Keeping Main Street Alive. Why Storefronts Close, and How Community Choice Makes the Difference
- Lori Matthewson

- Aug 22
- 1 min read
I follow many small communities on their social media pages, and I’ve noticed a trend. If a store closes, the locals attack the Council, blaming them for the lack of business within their community. Here is the thing though…the Council has very little control over private business, that control lies solely within the community itself and the business owner.
Every business juggles a complex mix of factors to determine whether they keep going. Passion alone doesn’t keep the lights on. The number of people who use their services or buy their goods is what makes the difference.

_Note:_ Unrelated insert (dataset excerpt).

23.817], [-11.14, -0.573, 21.321], [-9.319, 2.037, 20.348], [-7.493, -3.135, 22.242], [-5.702, -0.466, 19.548], [-5.606, -1.966, 17.608], [-5.685, -2.109, 23.818], [-7.621, 0.434, 17.846], [-5.718, 0.986, 23.86], [-7.548, -0.549, 21.33], [-5.705, 2.039, 20.457], [-7.166, -1.447, 16.012], [-3.97, 2.887, 16.405], [-4.397, -3.142, 16.062], [-1.962, 0.586, 16.55], [-2.212, -5.035, 16.257], [0.602, -0.5, 16.045], [-8.16, -3.979, 15.792], [-6.626, 1.409, 15.851], [-5.533, -5.482, 15.992], [-4.279, -0.455, 15.941], [-3.494, -7.592, 15.632], [-1.564, -2.257, 15.411], [-8.575, -1.852, 13.855], [-6.758, 3.303, 13.855], [-6.152, -3.57, 13.855], [-4.334, 1.585, 13.855], [-3.729, -5.288, 13.855], [-1.911, -0.134, 13.855], [-10.206, -4.165, 13.573], [-8.389, 0.99, 13.573], [-7.783, -5.883, 13.573], [-5.966, -0.728, 13.573], [-5.36, -7.602, 13.573], [-3.542, -2.447, 13.573], [-3.217, -7.14, 11.687], [-1.4, -1.985, 11.687], [-8.063, -3.704, 11.687], [-6.246, 1.451, 11.687], [-5.64, -5.422, 11.687], [-3.823, -0.267, 11.687], [-1.214, 0.856, 11.318], [-3.031, -4.298, 11.318], [-6.06, 4.293, 11.318], [-7.877, -0.862, 11.318], [-3.637, 2.575, 11.318], [-5.454, -2.58, 11.318], [-5.128, -7.274, 9.466], [-3.311, -2.119, 9.466], [-9.975, -3.837, 9.466], [-8.157, 1.318, 9.466], [-7.552, -5.555, 9.466], [-5.734, -0.4, 9.466], [-3.125, 0.723, 9.094], [-4.942, -4.432, 9.094], [-0.702, -0.995, 9.094], [-2.519, -6.15, 9.094], [-5.548, 2.441, 9.094], [-7.365, -2.714, 9.094], [-7.04, -7.407, 7.353], [-5.223, -2.252, 7.353], [-4.617, -9.125, 7.353], [-2.8, -3.97, 7.353], [-9.463, -5.689, 7.353], [-7.646, -0.534, 7.353], [-5.036, 0.589, 6.979], [-6.854, -4.565, 6.979], [-2.613, -1.129, 6.979], [-4.431, -6.284, 6.979], [-7.46, 2.308, 6.979], [-9.277, -2.847, 6.979]]}}], "notes_on_the_results": {"notes": ["in the first cell, the 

spread a hole or an extra electron too widely, which makes such ions too stable. An anion counts only if it holds its electron, in ωB97M-V and at its own structure, since the energy of one that doesn't depends on the basis.", "CCSD(T)": "On BHandHLYP's determinant of the same state, in x2c-QZVPPall with diffuse s to f functions (on H, x2c-TZVPPall with diffuse s and p). The empty orbitals are cut to the natural ones with fillings over about 10⁻⁴, and MP2 adds the rest. The valence is correlated, with the outer core of groups 1 to 12 and the filled d shell of groups 13 and 14. It isn't extrapolated to a complete basis.", "shared_terms": "Every method's value includes the same spin–orbit shift, from two-component X2C with Boettger's screening, in a split-valence basis, with 30% exact and 70% non-collinear Slater exchange, whose spin part is scaled where a transition metal's spin would otherwise change. In tests that scaling itself lowered a state by up to 0.14 eV (2% of an ionisation energy), and which states had it isn't recorded. The shift can also miss much of a degenerate level's lowering, which matters most in small radicals of heavy metals. Adiabatic values and thresholds are for 0 K, with the same unscaled zero-point energies. Vertical ones have none. An affinity is positive where the anion lies below the neutral.", "neutrals_whose_search_was_refined_in_PBE0-D3(BJ)_in_dft": ["RuHCl2", "RuCl2"]}, "checks_against_measurements": ["On 24 measured vertical ionisation energies of transition metals' compounds (d⁰ and d¹⁰ halides and oxides, metallocenes and two carbonyls), ωB97M-V is off by a mean of 0.22 eV (2.3%), which passes the limit of 5% that was set beforehand, as do its trends. It had no case like this one, so this counts as unchecked.", "On 23 measured adiabatic ionisation energies of transition metals' compounds (small oxides, carbonyls, Cp compounds and three monofluorides), ωB97M-V is off by a mean of 0.22 eV (2.9%), which passes the limit of 5% that was set beforehand, as do its trends. It had no case like this one, so this counts as unchecked.", "On 35 measured adiabatic electron affinities of transition metals' compounds (mostly oxides and carbonyls, with only two halides), ωB97M-V is off by a mean of 0.21 eV (9.9%), which passes the limit of 12% that was set beforehand, as do its trends. That is provisional, since 1 more, among the largest, hadn't ended. Its mean signed error is -5.6%, and its largest is 0.82 eV. Its differences between related molecules are 34% off, and 68 of the 69 that are clearly not zero have the right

What Council Can—and Can’t—Do
Most Council’s work hard to keep their communities going, but they cannot guarantee any business success.
What Council Can Do:
Make rents of the buildings they own affordable.
Upgrade streetscapes, signage and public parking
Offer façade grants, or low interest loans for main street beautification
Run “open-for-business” marketing campaigns and tourism outreach
What Council Cannot Do:
Make your bank stay.
Force residents to shop local.
Manage a shop’s daily pricing, inventory or staffing choices
In short, Council can reduce barriers to investment, but they cannot provide the customers that a business needs to be viable. No matter how many grants, parking upgrades or incentives to investment councils provide, a main street needs customers. You can’t have it both ways, complain about the bank closing and still click “add to cart” at 2 a.m. The power to revive our storefronts rests in our collective choices.